The U.S. Department of Commerce will maintain stewardship of the Internet Corp. for Assigned Names and Numbers, Icann, the administrator of Internet domain names, for at least another year.

Oversight of Icann was scheduled to be transferred to a group of international stakeholders by Sept. 30, but in a blog post Monday the Commerce Department said it had renewed its contract with for another year, with the option to extend the contract a further three years.

Icann, headquartered in Marina del Rey, was established by the department in 1998 to administer top-level Internet domains, such as dot-com, dot-edu and dot-org. The nonprofit licenses and auctions domain suffixes to registrars, such as Verisign Inc. of Reston, Va., owner of the right to license the dot-com and dot-net names, which in turn licenses to Web hosting companies such as Network Solutions and GoDaddy.

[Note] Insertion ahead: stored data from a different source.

# ML estimates for materials that may not exist (not first-principles results)

ML-DFT-r2SCAN gives Ca3Hf5IrOs4Pd3 (P4/mmm) a real part of the dielectric function at 633 nm of -1.8.

ML-DFT-r2SCAN gives Y2Pd3Sr5 (#72) a real part of the dielectric function at 633 nm of -6.5.

ML-DFT-r2SCAN gives Zr2Co2Pd (#127) a real part of the dielectric function at 633 nm of 1.6.

ML-DFT-r2SCAN predicts that Ce4GePd4Rh8 (#174) has a real part of the dielectric function at 633 nm of 1.4.

ML-DFT-r2SCAN gives Al2AgPd3Au3 (#12) a real part of the dielectric function at 633 nm of -8.6.

ML-DFT-r2SCAN predicts that ReB (#109) has a real part of the dielectric function at 633 nm of 7.9.

ML-DFT-r2SCAN gives Y6Ag3Pd2Au (#99) a real part of the dielectric function at 633 nm of -4.1.

ML-DFT-r2SCAN predicts that Ba15Cr6InIr6Pd6 (#139) has a real part of the dielectric function at 633 nm of 2.6.

ML-DFT-r2SCAN predicts that MnTa2Ru (#71) has a real part of the dielectric function at 633 nm of 13.7.

ML-DFT-r2SCAN gives Sr2MgPt2Zn (#72) a real part of the dielectric function at 633 nm of -7.0.

ML-DFT-r2SCAN predicts that Ti2Cr7NO (#6) has a real part of the dielectric function at 633 nm of 7.1.

ML-DFT-r2SCAN predicts that NbGe (#186) has a real part of the dielectric function at 633 nm of 5.2.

Values estimated by a neural network (not first-principles results)

| Crystal | Theory | Remark | Separation work [J/m^2] |
|---|---|---|---|
| film of tetragonal copper indium diselenide (110) on cubic lithium fluoride (100) | ML-r2SCAN+rVV10 | this method failed a lab check | 0.20 |
| film of cubic dititanium carbide (100) on monoclinic lead sesquioxide (10-1) | ML-r2SCAN+rVV10 | this method failed a lab check | 4.64 |
| film of cubic cadmium telluride (100) on tetragonal cesium azide (110) | ML-r2SCAN+rVV10 | this method failed a lab check | 0.25 |
| Pnma Pt2Ge3(100) on P-1 RuTiO4(110) [baddeleyite (110)] | ML-r2SCAN+rVV10 | this method failed a lab check | 1.59 |
| film of cubic ruthenium aluminide (100) on tetragonal Ba₄As₂O (001) | ML-r2SCAN+rVV10 | this method failed a lab check | 2.08 |
| film of tetragonal bismuth oxychloride (001) on orthorhombic tantalum monoboride (010), lattice match 2 | ML-r2SCAN+rVV10 | this method failed a lab check | 1.30 |
| film of orthorhombic barium metaplumbate (110) on trigonal SrMg₂N₂ (0001) | ML-r2SCAN+rVV10 | this method failed a lab check | 2.03 |
| Pm-3m CsCl(110) on Im-3m Mo(100) | ML-r2SCAN+rVV10 | this method failed a lab check | 0.71 |
| film of hexagonal beryllium oxide (11-20) on cubic LaPd₃ (110) | ML-r2SCAN+rVV10 | this method failed a lab check | 1.18 |
| film of cubic aluminum (111) on orthorhombic tungsten diphosphide (111), lattice match 4 | ML-r2SCAN+rVV10 | this method failed a lab check | 2.15 |
| film of tetragonal zirconia (001) on monoclinic Ni₃Sn₄ (20-1), lattice match 2 | ML-r2SCAN+rVV10 | this method failed a lab check | 0.90 |
| film of cubic ErMg (110) on cubic aluminum phosphide (110) | ML-r2SCAN+rVV10 | this method failed a lab check | 2.31 |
Zn2InSbTe2 (R3m), (11-20) surface by ML-r2SCAN+rVV10 -> ionization potential 5.07 eV
ZrO2 with a Pt3Cu overlayer by ML-r²SCAN (remark: a learned potential made the glass) -> work of separation W_sep without relaxation 1.61 J/m2
Sr6Hf2Sc3Fe10 (P1, No. 1) by ML-r²SCAN -> bulk modulus B_0 37.1 GPa
PbCu3O4 (Pmn21), Sm on Pb's site by an ML model of the study of a defect (r2SCAN, against HSE06's band edges) (remark: further charges may be stable) -> ΔE_f of the defect at midgap under optimal growth conditions for its formation 1.06 eV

Estimates, from a fitted model

Columns: ML-estimated volume per atom [Å³]; ML-estimated melting point T_m [K]; ML-estimated Debye temperature [kelvin]; ML-estimated enthalpy of formation from the elements [eV/atom]; ML-estimated shear modulus [gigapascals]
Na2B12P8I12O17: 23, 750, 190, -1.45, 9.4
Be0.97Cd0.03 (Im-3m): 8.7, 1668, 1100, -0.01, 122
MnBPH5O5 (P43212): 9.0, 710, 470, -1.54, 26.9
Ti2Cu2S5Br2: 21, 950, 240, -1.06, 18.5
Na3CuO2: 15.1, 1058, 370, -1.35, 23.3
KFeAs2O7: 14.1, 1191, 380, -1.67, 31.1
C3H6P4I6: 23, 467, 140, 0.02, 5.8
C4H3NSBr2: 15.2, 466, 190, 0.02, 5.2
V12Se5: 14.6, 1816, 410, -0.54, 68
Li3NbF8: 10.7, 817, 430, -3.27, 29.8
La2SnS5: 22, 1710, 300, -1.76, 34.6
HoCu2Mo3O12: 14.0, 1416, 350, -2.03, 31.9
Dy2FeCoS6: 18.8, 1436, 300, -1.43, 37.3
MgPt3O4: 11.4, 1787, 370, -1.09, 76
K5P3Ge: 30, 1011, 230, -0.53, 10.2
Sc4Sb6Ir7: 18.4, 1938, 270, -0.81, 66
Eu4V2WO5F8: 13.8, 1619, 320, -3.36, 43.6
NiSb0.95Bi0.05S (P213): 17.4, 1172, 310, -0.38, 50
Tl3Sc (Pm-3m): 24, 1041, 130, -0.23, 14.2
Li3Ce2B3O9: 10.8, 1563, 500, -3.05, 50
Ti2RuPdGe2 (I-42d): 15.3, 1586, 340, -0.69, 70
Rb2FeV2H2O6 (Pnma): 13.9, 1209, 330, -1.98, 26.1
YZn4Cu3O12 (Im-3): 10.2, 1304, 510, -1.39, 74
CaMg4: 27, 890, 370, -0.08, 20.3
Zn3Cl5 (C2/m): 25, 589, 180, -1.39, 8.7
Sr3N: 37, 1038, 160, -0.51, 6.9
BaY0.95Er0.05CuTe3: 31, 1471, 190, -1.42, 20.5
BaC9H12Br2O4: 11.7, 487, 240, -0.53, 6.7
Cs3Cr2P3S12 (P21/c): 27, 1025, 200, -0.90, 10.3
InO: 17.5, 1596, 270, -1.59, 28.6
Ba0.3Sr1.7SnO4: 14.9, 2183, 440, -2.76, 64
CsFeLi6Br3O3: 17.9, 1013, 270, -1.91, 16.8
ML estimates for known or invented materials (not first-principles results)

Within ML-r2SCAN+rVV10, Al(111) deposited on Li3PO4(110) (lithiophosphate type) (remark: this method failed a lab check) is found to have a work of separation of 0.38 J m⁻².
Within ML-r2SCAN with HSE06 band edges, CaAl2 in contact with 6H-SiC(0001) (remark: this method failed a lab check) is found to have an electron injection barrier of 0.94 eV.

According to ML-r²SCAN+rVV10, amorphous Nb0.52Hf0.48O2.26 (remark: a learned potential made the glass) has a ⟨CN_cation⟩ of 6.04.

At the ML-r²SCAN+rVV10 level, amorphous Zr0.51Sr0.49O1.51 (remark: a learned potential made the glass) shows a ⟨CN_cation⟩ of 6.18.

According to ML-r²SCAN+rVV10, amorphous Hf80Co20 oxynitride with 36% N (remark: a learned potential made the glass) has a ⟨CN_cation⟩ of 5.76.

At the ML-r²SCAN+rVV10 level, amorphous Nb0.52Ti0.48O2.26 (remark: a learned potential made the glass) shows a ⟨CN_cation⟩ of 5.59.

According to ML-r²SCAN+rVV10, amorphous Hf0.38La0.34Ti0.28O1.83 (remark: a learned potential made the glass) has a ⟨CN_cation⟩ of 6.43.

According to ML-r²SCAN+rVV10, amorphous Si75Ni16W9 oxynitride with 59% N (remark: a learned potential made the glass) has a ⟨CN_cation⟩ of 4.22.

At the ML-r²SCAN+rVV10 level, amorphous Si71Ni29 oxynitride with 19% N (remark: a learned potential made the glass) shows a ⟨CN_cation⟩ of 4.11.

According to ML-r²SCAN+rVV10, amorphous Ta0.62Nb0.18Al0.16Hf0.04O2.32 (remark: a learned potential made the glass) has a ⟨CN_cation⟩ of 5.44.

According to ML-r²SCAN+rVV10, amorphous yttrium bismuth oxynitride (Bi/(Y+Bi) = 0.5, N/(N+O) = 0.18) (remark: a learned potential made the glass) has a ⟨CN_cation⟩ of 5.24.

According to ML-r²SCAN+rVV10, amorphous Hf0.42Al0.3La0.28O1.71 (remark: a learned potential made the glass) has a ⟨CN_cation⟩ of 5.98.

According to ML-r²SCAN+rVV10, non-crystalline (MgO)0.643(In2O3)0.155(SiO2)0.167(Nb2O5)0.036 (remark: a learned potential made the glass) has a ⟨CN_cation⟩ of 4.99.

At the ML-r²SCAN+rVV10 level, amorphous In0.72Zn0.21Sn0.07Ox (remark: a learned potential made the glass) shows a ⟨CN_cation⟩ of 5.37.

The Commerce Department has always maintained its intention to hand over stewardship of the organization to a community of private Internet stakeholders, to be made up of large Internet businesses, domain registrars and civil society groups. Those plans accelerated after the Guardian published documents taken by Edward Snowden that showed U.S. government was spying on Internet traffic, revelations which called into question the government’s ability to fairly guide Icann.

The announcement today came after the department determined that the private stakeholders weren’t ready to take control.

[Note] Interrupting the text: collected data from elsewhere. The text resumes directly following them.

Crystal	Functional	Remark	Young's modulus [GPa]
a-Zr59Mo41	ML-DFT (r2SCAN)	a learned potential made the glass; the modulus is about 15% above a fully relaxed glass's	81
amorphous H30N33Te28Zr9 at 1.943 g/cm³	ML-r²SCAN+rVV10	a learned potential made the glass	41
non-crystalline 34.8Al2O3–16.7Nb2O5–31.8MgO–16.7HfO2 (mol%)	ML-r²SCAN+rVV10	a learned potential made the glass	128
non-crystalline Si0.79Y0.21O0.889N0.671	ML-r²SCAN+rVV10	a learned potential made the glass	133
non-crystalline 67.3Lu2O3–23ZrO2–9.7In2O3 (mol%)	ML-r²SCAN+rVV10	a learned potential made the glass	121
non-crystalline 62Ta2O5–30Al2O3–8K2O (mol%)	ML-r²SCAN+rVV10	a learned potential made the glass	88
non-crystalline Ge14As14Te72	ML-r²SCAN+rVV10	a learned potential made the glass	19
non-crystalline 70.4SnO2–20.4SiO2–7.1ZnO–2In2O3 (mol%)	ML-r²SCAN+rVV10	a learned potential made the glass	108
amorphous Nb77La16Si7 oxide	ML-r²SCAN+rVV10	a learned potential made the glass	68
amorphous Zn51In28Ga21 oxide	ML-r²SCAN+rVV10	a learned potential made the glass	99
non-crystalline 71MgO–26.5Ta2O5–2.6Nb2O5 (mol%)	ML-r²SCAN+rVV10	a learned potential made the glass	113
non-crystalline Ge24Ag16Ga16Te44	ML-r²SCAN+rVV10	a learned potential made the glass	37
non-crystalline Ge26Te58Se16	ML-r²SCAN+rVV10	a learned potential made the glass	19
non-crystalline 79ZnO–21WO3 (mol%)	ML-r²SCAN+rVV10	a learned potential made the glass	69
non-crystalline Ge34Te20S36Se10	ML-r²SCAN+rVV10	a learned potential made the glass	20
amorphous Co63B17Si20	ML-DFT (r2SCAN)	a learned potential made the glass; the modulus is about 15% above a fully relaxed glass's	193
non-crystalline Mo56Si35N9 (2.506 g/cm3)	ML-r²SCAN+rVV10	a learned potential made the glass	223
amorphous Si48Al35Mg17 oxide	ML-r²SCAN+rVV10	a learned potential made the glass	94
non-crystalline Ag27Se73	ML-r²SCAN+rVV10	a learned potential made the glass	26
non-crystalline 45Al2O3–33.3CaO–10.8Y2O3–10.8La2O3 (mol%)	ML-r²SCAN+rVV10	a learned potential made the glass	102
non-crystalline 89ZnO–11HfO2 (mol%)	ML-r²SCAN+rVV10	a learned potential made the glass	95
non-crystalline 66ZnO–20SnO2–14HfO2 (mol%)	ML-r²SCAN+rVV10	a learned potential made the glass	111
amorphous Sb21Sn3Te76	ML-r²SCAN+rVV10	a learned potential made the glass	21
non-crystalline Hf0.53Sc0.38Ta0.09O0.742N0.742	ML-r²SCAN+rVV10	a learned potential made the glass	156
non-crystalline 63.9ZrO2–18.3Ta2O5–17.8BaO (mol%)	ML-r²SCAN+rVV10	a learned potential made the glass	100
amorphous Zr47Sc26Hf23Si4 oxide	ML-r²SCAN+rVV10	a learned potential made the glass	139
amorphous N80Sr20 oxide	ML-r²SCAN+rVV10	a learned potential made the glass	37
a-Al56W19Zr25	ML-DFT (r2SCAN)	a learned potential made the glass; the modulus is about 15% above a fully relaxed glass's	137
non-crystalline 76.5SiO2–8Y2O3–8B2O3–7.4Al2O3 (mol%)	ML-r²SCAN+rVV10	a learned potential made the glass	68
amorphous Ta58Hf34Al8 oxide	ML-r²SCAN+rVV10	a learned potential made the glass	109
a-Fe74P16Ga10	ML-DFT (r2SCAN)	a learned potential made the glass; the modulus is about 15% above a fully relaxed glass's	138
amorphous Al74Ag26 oxide	ML-r²SCAN+rVV10	a learned potential made the glass	121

Crystal  Functional  Remark  Φ_Bn [eV]
ZnO(10-10)–PtAl2 interface  ML-r²SCAN with HSE06 band edges  this method failed a lab check  -0.25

Estimates from a network trained on simulations for known or invented materials (not calculations)

| Crystal | Functional | Remark | Formation energy [eV/atom] |
|---|---|---|---|
| glassy 37La₂O₃-24.7ZrO₂-20.5MgO-17.8HfO₂ (mol%) | ML-r2SCAN+rVV10 | a learned potential made the glass | -3.62 |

# Machine-learning estimates for known or invented materials

formula; symmetry; case; theory; migration barrier [eV]
Mo1 O4 Ra1; I41/a; interstitial Ra diffusion, ion charge: 2, path: the easiest; ML-HSE06 on a learned potential's paths; 0.17
Bi2 Se3; Fd-3m; interstitial Se diffusion, path: the easiest; ML-HSE06 on a learned potential's paths; 0.52
Ag1 Cr2 O8 Y1; I-4m2; Ag vacancy diffusion, ion charge: 1, path: the easiest; ML-r2SCAN on a learned potential's paths; 1.48
Al1 Bi3 Ca1 S7; P63; Ca vacancy diffusion, ion charge: 2, path: the easiest; ML-HSE06 on a learned potential's paths; 1.36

The delay is minor, said Jon Nevett, co-founder of Bellevue, Wash. Internet domain registry company Donuts Inc. and member of the Icann transition working group. The group is still taking public comment on its proposals and is working out an accountability process for Icann.

“I think the big issue, the long pole in the tent, is this accountability issue,” said Nevett. “How do we make sure the community has a means or mechanism, outside of the U.S. government stepping in, to make sure that Icann is on the right path?”

The working group is considering veto powers, an independent review process and the power to remove wayward Icann board members if necessary, he said.

Present delays aside, Nevett expected those plans to be ready by early next year.

“We want to get it done right and relatively quickly, but it’s more important to get it done right,” he said.